→ **Exercise brief**
Do these statements agree with the bug tracker message about ticket #25196 below? For each, answer yes or no and quote the words of the message that decide it: (a) The local metrics-web instance was modified to run once per day. (b) The status of the ticket was changed from needs_revision to needs_review. (c) The priority of the ticket is High.

→ **Supplied passage**
——

[metrics-bugs] #25196 [Metrics/Statistics]: Cut off recent dates from several CSV files (was: Cut off recent dates from hidserv.csv)

Tor Bug Tracker & Wiki blackhole at torproject.org
Wed Mar 7 08:38:16 UTC 2018


#25196: Cut off recent dates from several CSV files
--------------------------------+------------------------------
 Reporter:  karsten             |          Owner:  karsten
     Type:  defect              |         Status:  needs_review
 Priority:  Medium              |      Milestone:
Component:  Metrics/Statistics  |        Version:
 Severity:  Normal              |     Resolution:
 Keywords:                      |  Actual Points:
Parent ID:                      |         Points:
 Reviewer:  iwakeh              |        Sponsor:
--------------------------------+------------------------------
Changes (by karsten):

 * status:  needs_revision => needs_review


Comment:

 I set up a local metrics-web instance and modified it to run once per hour
 and not cut off any dates at all. I'm
 [https://trac.torproject.org/projects/tor/attachment/ticket/25196/cut-off-
 recent-dates-2018-03-06.pdf attaching a PDF file] showing how statistics
 for given dates (colors) change (y axis) over the UTC day of March 6 (x
 axis). If a colored line changes much over the day, we cannot reasonable
 include it yet and need to cut off that date. There's a trade-off of
 holding back a statistic that is still changing too much vs. delaying a
 statistic more than necessary and not being able to act on the data.

——

→ **Data segment**
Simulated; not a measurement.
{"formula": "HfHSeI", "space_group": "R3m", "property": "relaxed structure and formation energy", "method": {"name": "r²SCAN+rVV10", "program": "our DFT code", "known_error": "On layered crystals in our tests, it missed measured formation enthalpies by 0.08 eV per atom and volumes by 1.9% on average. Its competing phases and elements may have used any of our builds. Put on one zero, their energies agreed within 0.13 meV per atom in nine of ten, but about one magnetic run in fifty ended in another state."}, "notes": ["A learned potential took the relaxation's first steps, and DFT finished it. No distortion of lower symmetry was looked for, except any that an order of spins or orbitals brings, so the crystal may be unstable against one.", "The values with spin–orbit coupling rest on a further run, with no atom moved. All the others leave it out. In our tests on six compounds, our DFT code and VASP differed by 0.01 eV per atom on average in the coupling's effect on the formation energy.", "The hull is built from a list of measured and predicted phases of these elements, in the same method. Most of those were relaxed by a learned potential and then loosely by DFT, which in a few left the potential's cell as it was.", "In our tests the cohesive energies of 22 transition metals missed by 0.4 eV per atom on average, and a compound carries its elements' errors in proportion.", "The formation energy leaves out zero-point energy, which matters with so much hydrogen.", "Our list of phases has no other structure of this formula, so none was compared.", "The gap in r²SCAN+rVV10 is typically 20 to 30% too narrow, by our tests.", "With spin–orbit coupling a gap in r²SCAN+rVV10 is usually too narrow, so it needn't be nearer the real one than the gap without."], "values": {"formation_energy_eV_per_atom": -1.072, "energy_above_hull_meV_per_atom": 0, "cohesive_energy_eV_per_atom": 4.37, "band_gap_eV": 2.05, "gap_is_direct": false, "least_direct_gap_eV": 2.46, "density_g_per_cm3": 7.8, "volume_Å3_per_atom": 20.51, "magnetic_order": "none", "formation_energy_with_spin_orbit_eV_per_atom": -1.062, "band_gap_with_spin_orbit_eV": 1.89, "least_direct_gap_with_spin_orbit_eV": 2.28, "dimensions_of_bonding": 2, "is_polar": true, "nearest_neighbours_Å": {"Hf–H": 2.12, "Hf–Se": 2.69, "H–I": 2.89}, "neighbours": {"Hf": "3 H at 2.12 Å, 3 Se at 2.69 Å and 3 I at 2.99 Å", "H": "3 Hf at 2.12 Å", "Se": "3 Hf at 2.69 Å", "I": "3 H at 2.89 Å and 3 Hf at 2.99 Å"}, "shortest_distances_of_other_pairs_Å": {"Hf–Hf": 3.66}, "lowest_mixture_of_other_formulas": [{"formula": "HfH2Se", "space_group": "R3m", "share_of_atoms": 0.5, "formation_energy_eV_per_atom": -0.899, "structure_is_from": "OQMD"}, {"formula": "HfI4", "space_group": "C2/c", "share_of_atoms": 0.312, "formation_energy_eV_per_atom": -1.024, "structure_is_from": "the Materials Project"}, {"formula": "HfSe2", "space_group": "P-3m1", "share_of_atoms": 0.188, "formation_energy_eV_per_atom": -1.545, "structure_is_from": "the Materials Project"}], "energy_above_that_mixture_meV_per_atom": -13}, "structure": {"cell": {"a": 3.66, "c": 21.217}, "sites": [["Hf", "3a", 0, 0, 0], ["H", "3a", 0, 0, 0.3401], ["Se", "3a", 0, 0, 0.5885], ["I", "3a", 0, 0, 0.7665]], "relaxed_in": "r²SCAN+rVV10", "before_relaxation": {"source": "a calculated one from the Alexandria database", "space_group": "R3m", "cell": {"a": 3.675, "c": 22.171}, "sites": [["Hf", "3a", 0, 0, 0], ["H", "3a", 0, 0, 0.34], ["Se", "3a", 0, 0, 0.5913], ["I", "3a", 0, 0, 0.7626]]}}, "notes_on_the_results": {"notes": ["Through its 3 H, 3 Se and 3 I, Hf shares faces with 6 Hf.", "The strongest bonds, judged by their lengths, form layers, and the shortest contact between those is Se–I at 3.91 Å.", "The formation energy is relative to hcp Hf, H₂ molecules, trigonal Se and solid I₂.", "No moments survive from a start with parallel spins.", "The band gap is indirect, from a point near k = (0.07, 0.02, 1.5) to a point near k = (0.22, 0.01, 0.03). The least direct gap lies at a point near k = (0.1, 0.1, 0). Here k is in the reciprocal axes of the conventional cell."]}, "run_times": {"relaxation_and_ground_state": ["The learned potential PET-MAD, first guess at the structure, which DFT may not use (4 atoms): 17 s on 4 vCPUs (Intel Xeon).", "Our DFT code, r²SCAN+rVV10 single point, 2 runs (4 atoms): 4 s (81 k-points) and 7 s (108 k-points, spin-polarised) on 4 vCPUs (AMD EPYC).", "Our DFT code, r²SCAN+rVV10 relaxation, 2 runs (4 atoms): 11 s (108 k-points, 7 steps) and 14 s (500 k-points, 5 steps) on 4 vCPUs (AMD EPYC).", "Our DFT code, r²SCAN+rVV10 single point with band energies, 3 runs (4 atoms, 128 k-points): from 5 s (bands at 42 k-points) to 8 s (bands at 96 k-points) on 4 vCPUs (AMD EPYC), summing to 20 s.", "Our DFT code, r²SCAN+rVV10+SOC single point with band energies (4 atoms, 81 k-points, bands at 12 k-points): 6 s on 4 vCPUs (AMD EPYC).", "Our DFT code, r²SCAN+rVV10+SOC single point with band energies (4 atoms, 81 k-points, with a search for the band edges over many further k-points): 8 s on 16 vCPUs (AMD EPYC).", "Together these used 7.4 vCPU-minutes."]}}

——

→ **Answer**
(a) No: "modified it to run once per hour"
(b) Yes: "needs_revision => needs_review"
(c) No: "Medium"